I usually don’t like these things but I thought this one got it right — both good and bad.
Rational Portrait of the Architect (INTP)
Architects need not be thought of as only interested in drawing blueprints for buildings or roads or bridges. They are the master designers of all kinds of theoretical systems, including school curricula, corporate strategies, and new technologies. For Architects, the world exists primarily to be analyzed, understood, explained – and re-designed. External reality in itself is unimportant, little more than raw material to be organized into structural models. What is important for Architects is that they grasp fundamental principles and natural laws, and that their designs are elegant, that is, efficient and coherent.
Architects are rare – maybe one percent of the population – and show the greatest precision in thought and speech of all the types. They tend to see distinctions and inconsistencies instantaneously, and can detect contradictions no matter when or where they were made. It is difficult for an Architect to listen to nonsense, even in a casual conversation, without pointing out the speaker’s error. And in any serious discussion or debate Architects are devastating, their skill in framing arguments giving them an enormous advantage. Architects regard all discussions as a search for understanding, and believe their function is to eliminate inconsistencies, which can make communication with them an uncomfortable experience for many.
Ruthless pragmatists about ideas, and insatiably curious, Architects are driven to find the most efficient means to their ends, and they will learn in any manner and degree they can. They will listen to amateurs if their ideas are useful, and will ignore the experts if theirs are not. Authority derived from office, credential, or celebrity does not impress them. Architects are interested only in what make sense, and thus only statements that are consistent and coherent carry any weight with them.
Architects often seem difficult to know. They are inclined to be shy except with close friends, and their reserve is difficult to penetrate. Able to concentrate better than any other type, they prefer to work quietly at their computers or drafting tables, and often alone. Architects also become obsessed with analysis, and this can seem to shut others out. Once caught up in a thought process, Architects close off and persevere until they comprehend the issue in all its complexity. Architects prize intelligence, and with their grand desire to grasp the structure of the universe, they can seem arrogant and may show impatience with others who have less ability, or who are less driven.

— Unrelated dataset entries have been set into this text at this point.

and its r²SCAN+rVV10 saddles in our DFT code, 2 runs (95 atoms): 1,100 to 1,224 s each on 16 vCPUs (AMD EPYC, Intel Xeon).", "r²SCAN+rVV10 single points in our DFT code, with a search for lower electronic states and Bader charges (95 atoms): 1,298 s on 8 vCPUs (AMD EPYC).", "the phases, bands and saddle relaxed again in r²SCAN, in our DFT code, with steps from PET-MAD (95 atoms): 1,828 s on 8 vCPUs (Intel Xeon).", "tighter r²SCAN relaxations of the phases in our DFT code (95 atoms): 234 s on 8 vCPUs (AMD EPYC).", "r²SCAN single points in our DFT code, with a search for lower electronic states (95 atoms): 979 s on 8 vCPUs (Intel Xeon).", "the phases, bands and saddle relaxed again in PBEsol, in our DFT code, with steps from PET-MAD (95 atoms): 1,111 s on 8 vCPUs (AMD EPYC).", "tighter PBEsol relaxations of the phases in our DFT code (95 atoms): 241 s on 8 vCPUs (Intel Xeon).", "PBEsol single points in our DFT code, with a search for lower electronic states (95 atoms): 337 s on 8 vCPUs (AMD EPYC).", "the phases, bands and saddle relaxed again in LDA, in our DFT code, with steps from PET-MAD (95 atoms): 1,620 s on 8 vCPUs (Intel Xeon).", "tighter LDA relaxations of the phases in our DFT code (95 atoms): 158 s on 8 vCPUs (AMD EPYC).", "LDA single points in our DFT code, with a search for lower electronic states (95 atoms): 322 s on 8 vCPUs (AMD EPYC).", "HSE06 single points in our DFT code, with a search for lower electronic states (95 atoms): 2,508 s on 16 vCPUs (Intel Xeon).", "r²SCAN+rVV10 single points in our DFT code, with a search for lower electronic states and Berry phases (95 atoms): 1,930 s on 8 vCPUs (AMD EPYC).", "r²SCAN single points in our DFT code, with a search for lower electronic states and Berry phases (95 atoms): 2,543 s on 8 vCPUs (Intel Xeon).", "PBEsol single points in our DFT code, with a search for lower electronic states and Berry phases (95 atoms): 1,393 s on 8 vCPUs (Intel Xeon).", "LDA single points in our DFT code, with a search for lower electronic states and Berry phases (95 atoms): 1,109 s on 8 vCPUs (Intel Xeon)."]}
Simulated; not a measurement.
{"material": "Ti₂In₅ on diamond(001)", "family": "contacts to diamond", "design": {"semiconductor": "diamond", "face": "(001)", "contact": "Ti2In5", "termination": null}, "name": "Ti₂In₅ on diamond(001)", "semiconductor": "diamond", "semiconductor_face": "(001)", "contact": "Ti2In5", "contact_structure": "relaxed from COD 7222709", "contact_space_group": "P4/mbm", "spin": "none, so any magnetic order is left out", "terminating_element": null, "segregated_element": null, "method": "Periodic cells of alternating semiconductor and contact, each with two interfaces and its own orientation of the contact, which takes the strain. The learned potential PET-MAD chose each cell's endings and arrangement. Our DFT code then relaxed all but the semiconductor's middle in r²SCAN (PAW, 480 eV). A barrier joins r²SCAN's Fermi level to the bulk's HSE06 band edges through the electrostatic potential in that middle, with spin–orbit coupling in the valence edge. It and the interface energy are means of the cell's two interfaces. The interface energy is against the bulk semiconductor and the strained contact, whose strain energy is the learned potential's, at the chemical potentials given, which are in the middle of any range that is left free, and against the pure element for any added atoms. That with no reservoir has each cell at the potentials that favour it least, of those that the two crystals allow. A relaxation has settled once its forces are under 0.12 eV/Å and the next step promises under 0.03 eV, or once they are under 0.35 eV/Å and two steps have gained under 0.03 eV.", "check_against_measurements": {"summary": "This method failed its comparison with measurements on such contacts. Against published hole barriers of 38 contacts on bare or terminated diamond, it was 0.62 eV off (root mean square), and 0.31 eV too high on average. The difference between two contacts or terminations was 0.66 eV off, which ties with the 0.67 eV of predicting none. Compounds and interface energies are unchecked. That comparison came before terminated faces were made to keep their order, and a rerun of most of those cases was no better. The calculated gap is 5.30 eV, against a measured 5.47 (as quoted by Baumann and Nemanich, Journal of Applied Physics 83, 2072, 1998). So these values are this method's, and aren't known to be a real contact's.", "properties": {}}, "notes": ["with one cell, the barrier is that of the arrangement found, and another search could give a different one", "every interface is clean and at 0 K; the search lets the outer 3 to 4 Å of each crystal mix, which for a reactive metal can take up most or all of the contact, as that may be only 11 Å thick", "the search is short and can miss the lowest arrangement, and the barriers have no image lowering or band bending", "the k-mesh is shifted to leave out the zone's centre, so states at a band's very edge aren't sampled; a negative barrier means that the Fermi level lies in the band, and its size is rough", "VASP supplied the band edges' small steps from the k-mesh to the true extrema, and the spin–orbit shift"], "electron_barrier_eV": 3.61, "hole_barrier_eV": 1.69, "hse06_band_gap_eV": 5.3, "interface_energy_J_per_m2": 3.63, "interface_energy_with_no_reservoir_J_per_m2": 3.91, "values_are": "means over the cells", "cells_without_a_result": 0, "barrier_standard_error_eV": 0.14, "barrier_standard_error_is": "from the 0.14 eV by which such a contact's cells usually scatter", "chemical_potentials_against_the_elements_eV": {"C": 0.0, "Ti": -0.43, "In": -0.17}, "cells": [{"contact_face": "(100)", "contact_strains_percent": [2.0, -6.7], "area_angstrom2": 57.1, "formula": "C162In31Ti17", "electron_barrier_eV": 3.61, "hole_barrier_eV": 1.69, "interface_energy_J_per_m2": 3.63, "k_mesh": [6, 4, 1], "largest_force_eV_per_angstrom": 0.265, "relaxation_settled": true, "thickest_mixed_layer_angstrom": 0.0, "contact_atoms": 48, 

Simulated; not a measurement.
{"formula": "SrZrSb2", "space_group": "R3m", "property": "Mössbauer parameters", "of": {"nucleus": "121Sb"}, "method": {"name": "r²SCAN+rVV10", "program": "dft", "known_error": "In our tests its isomer shifts missed 16 measured ones by 0.5 mm/s on average, and its quadrupole couplings missed 83 measured ones of various elements, three of them Sb's, by 10% in the median."}, "notes": ["The parameters are for atoms at rest. Velocities are for the γ ray of 37.13 keV. The coupling is eQVzz, for the ground level's tabulated quadrupole moment Q of −543 mb (Stone, IAEA, INDC(NDS)-0833, 2021). A site's number counts its element's sites in the structure's order.", "The isomer shift is against InSb, from the density at the nucleus by a straight line that is fitted to the measured shifts of 16 sites. In our tests that line put InSb itself at +0.47 mm/s, and not at zero. How well it ranks similar crystals hasn't been tested.", "Spin–orbit coupling is left out, which can move the gradients at and beside Sb. In our tests it moved some heavy elements' by next to nothing, and Bi's in Bi₂Se₃ by over half."], "caution": "Some of these results are doubtful; see the notes after them.", "values": {"sites": {"Sb1": {"isomer_shift_mm_per_s": 1.11, "quadrupole_coupling_mm_per_s": 0.24, "Vzz_1e21_V_per_m2": -0.54, "asymmetry": 0, "Vzz_axis": "along c"}, "Sb2": {"isomer_shift_mm_per_s": 1.04, "quadrupole_coupling_mm_per_s": 1.01, "Vzz_1e21_V_per_m2": -2.3, "asymmetry": 0, "Vzz_axis": "along c"}}, "mean_isomer_shift_mm_per_s": 1.08}, "structure": {"cell": {"a": 4.256, "c": 23.2}, "sites": [["Sr", "3a", 0, 0, 0], ["Zr", "3a", 0, 0, 0.1704], ["Sb", "3a", 0, 0, 0.5729], ["Sb", "3a", 0, 0, 0.7646]], "relaxed_in": "r²SCAN+rVV10", "starting_structure": "a calculated one from the Alexandria database"}, "ground_state": {"method": "r²SCAN+rVV10", "program": "dft", "energy_above_hull_meV_per_atom": 58, "magnetic_order": "none"}, "notes_on_the_results": {"notes": ["At Sb1, a coarser mesh of k-points changes the quadrupole coupling by 0.01 mm/s.", "By Löwdin's projections, Sb1's valence shell holds 1.52 s and 3.88 p electrons, of which the p orbital along the axis of Vzz holds 1.29 electrons, and the two across it 1.29 each on average; Sb2's valence shell holds 1.54 s and 3.86 p electrons, of which the p orbital along the axis of Vzz holds 1.31 electrons, and the two across it 1.28 each on average. These counts move charge from anions to cations, so they compare only between sites with like neighbours, and to about 0.03 electron. In our tests an imbalance of under 0.2 electron followed the gradient poorly. In a few test crystals an s electron was worth about −19 mm/s of shift, and a p electron +1.", "The remaining notes are on the crystal's structure and ground state.", "The crystal lies 58 meV per atom above another structure of this formula, one from Alexandria in space group R-3m."]}, "run_times": {"this_property": ["r²SCAN+rVV10 single point with electric field gradients, 2 runs (4 atoms): 16 s (8,788 k-points) and 28 s (4,000 k-points) on 16 vCPUs.", "r²SCAN+rVV10 single point (4 atoms, 2,048 k-points): 61 s on 4 vCPUs (Intel Xeon).", "Together these used 16 vCPU-minutes."]}}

You can take the test here,
http://www.humanmetrics.com/cgi-win/JTypes2.asp
Wow. Now, Mr. Architect, you need to read about the Jungian theory behind this test and blast it to bits :-). I read a very interesting article about Jung in an issue of Touchstone Magazine not long ago.
Yeah, that is why I don’t like these tests. The presuppositions that drive them are really quite bad.
I think I will google the touchstone article.
http://www.touchstonemag.com/archives/article.php?id=11-04-052-b
I read it and it was just about what I expected. Jung was an immoral satanic psycho-creep.
Bret,
I always score as an ISTJ on these tests.
Kyle,
Do you remember how they characterize the ISTJ?
I took it again a few hours later and got a INTJ. So we have the I, T, and J in common.
Bret,
Here is the description from that website:
I got the INTJ too.
The percentages matter in these tests.
I was a high percentage in two categories (I and N) but low and moderate in the other two (12% T and 28% J).
A few year ago I was an INFP, which only goes to show you that a person’s personality changes as they develop their mind and experiences in different ways.
Also, I tried to read Jung’s book on Job, but I couldn’t make it past the first few pages because it was so horribly blasphemous.
Joshua,
Interesting. I didn’t notice the percentage factors.
And yes, I have to think that very few people who develop their minds are going to be guided by feelings. Actually, I don’t think that anybody is really guided by their feelings since feelings aren’t interpretive mechanisms.
But, I could be wrong on that.
Bret
Bret,
As with so many discussions, the conclusion turns on how folks are defining their terms.
Emotions, or feelings, taken in a strictly physical sense, cannot be interpretive mechanisms by definition.
Emotions or feelings taken in relation to the will or affections may be considered interpretive, albeit in an irrational manner–for one tends to use one’s mind to rationalize acting in accordance with one’s will, as opposed to conforming the will to what the mind understands to be true apart from an immediate desire.
I think it is too confusing to try and include the mind, will, and emotions without distinguishing them in particular. Emotions weren’t even considered in Augustine’s time, when men were made up of intellect, will, and sensations, which only provided stimulus for the will and mind to utilize.